David Warner wakes Australia up from their recent ODI slumber
September 27, 2023, Rajkot, David Warner does his usual pre-match routine and strides out to open alongside Mitchell Marsh. The sun is baking down, and conditions, because they are so hot, are not quite conducive for batting long.
Australia have also arrived in Rajkot having lost five consecutive ODIs. Their batting has looked listless, and their bowling is anything but incisive. Injuries have not helped either. This, thus, seems like another perfect banana skin. If they lose, they can always put it down to the heat, and how they wanted to conserve themselves for the World Cup that starts in about a week’s time.
This is Australia, though. And more often than not, losing for them, that too six ODIs on the trot, is not really an option. But it cannot be denied that, at times, teams do sneak into this slumber mode, which can largely be put down to the sheer amount of cricket they play nowadays.
In such scenarios, nothing seems to go right, and aspects that would have otherwise seemed routine feel a lot more arduous. What helps in these circumstances, however, is for someone to grab the game by the scruff of the neck. Bat or bowl without a worry in the world. Just let the handbrake go, and see where it takes the team.

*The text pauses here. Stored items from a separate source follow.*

DFT results

Cd1 Hg2 S6 Zn3 (P3m1), neutral Hg vacancy (VHg) (site 1 of 2), relative to the pure elements, supercell of 48 atoms / PET-OMAD-S (machine-learned potential) / formation energy E_f 1.90 eV
Rh3NiAl4 (P4/mmm), neutral Al-on-Ni antisite, 32-atom cell, from the pure elements / PET-OMat-S (machine-learned potential) / formation energy E_f 1.70 eV
Sc2AuAl3 (R-3m), neutral C interstitial, 24-atom cell, from the pure elements / r2SCAN+SOC (remark: doubtful: it includes the strain energy of another functional's geometry) / formation energy E_f 1.27 eV
Ge1 N8 Si3 Sn2 (R3m), neutral N vacancy (VN) (next to 1 Ge and 3 Si), relative to the pure elements, supercell of 28 atoms / r2SCAN+rVV10 / formation energy E_f 3.61 eV
Cu3 Mg2 Zn1 (P6_3/mmc), neutral antisite Mg on the Zn sublattice (MgZn), relative to the pure elements, supercell of 36 atoms / LDA (remark: doubtful: it includes the strain energy of another functional's geometry) / formation energy E_f 0.59 eV
P2 Sc1 Zr1 (R-3m), neutral Sc vacancy (VSc), relative to the pure elements, supercell of 52 atoms / PBEsol (remark: doubtful) / formation energy E_f 4.28 eV
YbB2 (ytterbium diboride) (P6/mmm), neutral Yb vacancy (VYb), B-rich environment, 54 atoms per supercell / OFR2 (remark: doubtful: it includes the strain energy of another functional's geometry) / formation energy E_f 2.30 eV
Sc6AlSn (P4/mmm), neutral Al-on-Sc antisite (next to 8 Sc and 4 Sn), 32-atom cell, from the pure elements / SevenNet-0 (machine-learned potential) / formation energy E_f -0.32 eV
Ag1 Ni6 S8 (R-3), neutral S self-interstitial (S(i)), relative to the pure elements, supercell of 30 atoms / LDA (remark: doubtful: it includes the strain energy of another functional's geometry) / formation energy E_f 0.44 eV
K4Ta3BiO12 (Im-3m), neutral Ta vacancy, 40-atom cell, from the pure elements / r²SCAN / formation energy E_f 19.43 eV
Al3 Co3 Ga1 (R-3m), neutral antisite Al on the Ga sublattice (AlGa), relative to the pure elements, supercell of 28 atoms / LDA (remark: doubtful: it includes the strain energy of another functional's geometry) / formation energy E_f -0.36 eV
In3Ga2AlAs6 (Pmm2), neutral Ga vacancy, 24-atom cell, from the pure elements / PBEsol (remark: doubtful) / formation energy E_f 3.15 eV
Ga1 Ge3 Te4 Y8 (R-3m), neutral antisite Te on the Y sublattice (TeY) (next to 3 Ge and 3 Te), relative to the pure elements, supercell of 32 atoms / HSE06 (remark: doubtful: it includes the strain energy of another functional's geometry) / formation energy E_f 2.75 eV
Ti2SiMoC4 (P3m1), neutral Ti vacancy (site 2 of 4), 48-atom cell, from the pure elements / HSE06 (remark: doubtful: it includes the strain energy of another functional's geometry) / formation energy E_f 6.82 eV
N5 Nb2 Ta3 (P-6m2), neutral Nb vacancy (VNb), relative to the pure elements, supercell of 40 atoms / r2SCAN+SOC / formation energy E_f 3.97 eV
Zr2Cu2Ga3 (P21/m), neutral Ga vacancy (3-fold site), 28-atom cell, from the pure elements / PET-OMAD-S (machine-learned potential) / formation energy E_f 1.94 eV
AlPSSe3 (P1), neutral Se-on-S antisite, 36-atom cell, from the pure elements / HSE06 / formation energy E_f 0.26 eV
Mo3 Se5 Te3 W1 (Pm), neutral Mo vacancy (VMo) (site 2 of 3), relative to the pure elements, supercell of 24 atoms / r2SCAN+rVV10 / formation energy E_f 3.98 eV
AgIn3Sb2Te2 (P-4m2), neutral Sb-on-Ag antisite, 32-atom cell, from the pure elements / LDA (remark: doubtful: it includes the strain energy of another functional's geometry) / formation energy E_f 1.62 eV
Ca5 S8 Y3 (R-3m), neutral N interstitial defect (N(i)), relative to the pure elements, supercell of 32 atoms / r²SCAN (remark: doubtful) / formation energy E_f 0.56 eV
Ga1 Pt4 Sn1 (P4/mmm), neutral antisite Pt on the Sn sublattice (PtSn), relative to the pure elements, supercell of 24 atoms / r²SCAN / formation energy E_f 2.37 eV
Cd1 Mg1 O4 Zn2 (Cmmm), neutral antisite Mg on the Cd sublattice (MgCd), relative to the pure elements, supercell of 32 atoms / BEEF-vdW (remark: doubtful: it includes the strain energy of another functional's geometry) / formation energy E_f -4.05 eV
Al8 Fe4 Tb1 (I4/mmm), neutral Fe vacancy (VFe), relative to the pure elements, supercell of 26 atoms / MACE-MPA-0 (machine-learned potential) / formation energy E_f 1.79 eV
Al10 Cu2 Pt3 (C2/m), neutral Al self-interstitial (Al(i)), relative to the pure elements, supercell of 45 atoms / r²SCAN (remark: doubtful) / formation energy E_f 0.00 eV
Mo2 S7 Te1 Ti2 (P3m1), neutral antisite Te on the S sublattice (TeS) (site 6 of 7), relative to the pure elements, supercell of 36 atoms / MACE-MPA-0 (machine-learned potential) (remark: doubtful: it includes the strain energy of another functional's geometry) / formation energy E_f 1.20 eV
Pt9 Sc2 V1 (P4/mmm), neutral antisite Pt on the Sc sublattice (Pt(Sc)), relative to the pure elements, supercell of 24 atoms / r²SCAN (remark: doubtful: it includes the strain energy of another functional's geometry) / formation energy E_f 4.61 eV
Ba1 Ga1 In1 Mg2 (I4mm), neutral Mg vacancy (VMg), relative to the pure elements, supercell of 25 atoms / MS-PBEl (remark: doubtful: it includes the strain energy of another functional's geometry) / formation energy E_f 1.51 eV
Pt8 Sr3 Y1 (Cm), neutral Sr vacancy (VSr) (next to 12 Pt and 4 Sr), relative to the pure elements, supercell of 36 atoms / PBEsol / formation energy E_f 2.10 eV
Be2 Se1 Te1 (P-4m2), neutral Be self-interstitial (Be(i)), relative to the pure elements, supercell of 32 atoms / r²SCAN / formation energy E_f 4.52 eV
Ba4 Se1 Te3 (Cmmm), neutral Te vacancy (VTe) (site 2 of 2), relative to the pure elements, supercell of 32 atoms / LDA (remark: doubtful: it includes the strain energy of another functional's geometry) / formation energy E_f 4.03 eV
Ba2 Pd4 Sb3 Sc1 (P-4m2), neutral Sb vacancy (VSb) (4-fold site), relative to the pure elements, supercell of 30 atoms / HSE06 (remark: doubtful: it includes the strain energy of another functional's geometry) / formation energy E_f 4.00 eV
Al3 Sn1 V12 (Pmmm), neutral vanadium vacancy (Vac(V)) (site 1 of 5), relative to the pure elements, supercell of 32 atoms / LDA (remark: doubtful: it includes the strain energy of another functional's geometry) / formation energy E_f 2.72 eV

Q: What does r2SCAN give for the (001) surface plane of DyNiGe2 [Cmcm, orthorhombic] (no spin)?
A: The E_surf is 1.07 J/m².

Task: estimate the r2SCAN result for the (01-15) surface plane of Y2Cu7 [R-3m, rhombohedral].
Answer: E_surf 1.44 J/m²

Formula  Symmetry  Case  Method  Calculated band gap E_g [eV]
I2O5  P21/c  +3% biaxial strain in the (010) plane  HSE06@PBE  4.08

Once you have lost five ODIs on the spin, surely it cannot go any worse, right?
That might have been what a lot of players would have thought. Not David Warner. The explanation behind why he came out swinging against India at Rajkot was not that Australia were so down in the dumps that the only way was upwards.
Instead, it was because he, knowing that this could well be his last ODI World Cup, wants to sign off in style. That Australia had slipped into that slumber mode, meant that he could wake them up too, like only he can.
David Warner got to his fifty inside eight overs at Rajkot
Warner only made 56, which continued his string of half-centuries in India without getting to a ton. For context, three other Australian batters scored more. The kind of dominance he showed, though, was just what Australia needed – the sort of display that helps them click into gear as the World Cup dawns.
Warner has made a habit of this too. The last two times Australia have won an ICC white-ball trophy, he has been pivotal. The 2015 World Cup was lit up by Aaron Finch’s hundred against England in front of a jam-packed Melbourne Cricket Ground (MCG). But it was Warner who carried that mantle throughout the tournament, scoring 345 runs and finishing as their second-highest run-getter, only behind Steve Smith.
The left-handed batter averaged close to 50 and struck at a shade more than 120, indicating that he frequently put bowlers to the sword early, almost proclaiming that Australia wanted to call the shots from the outset, irrespective of who they were facing.
The Delhi Capitals opener was in similarly bruising form at the 2021 T20 World Cup. Australia, for what it is worth, entered that tournament on the back of a lot of defeats in the format, only for Warner to own that event and end up with the Player of the Series award.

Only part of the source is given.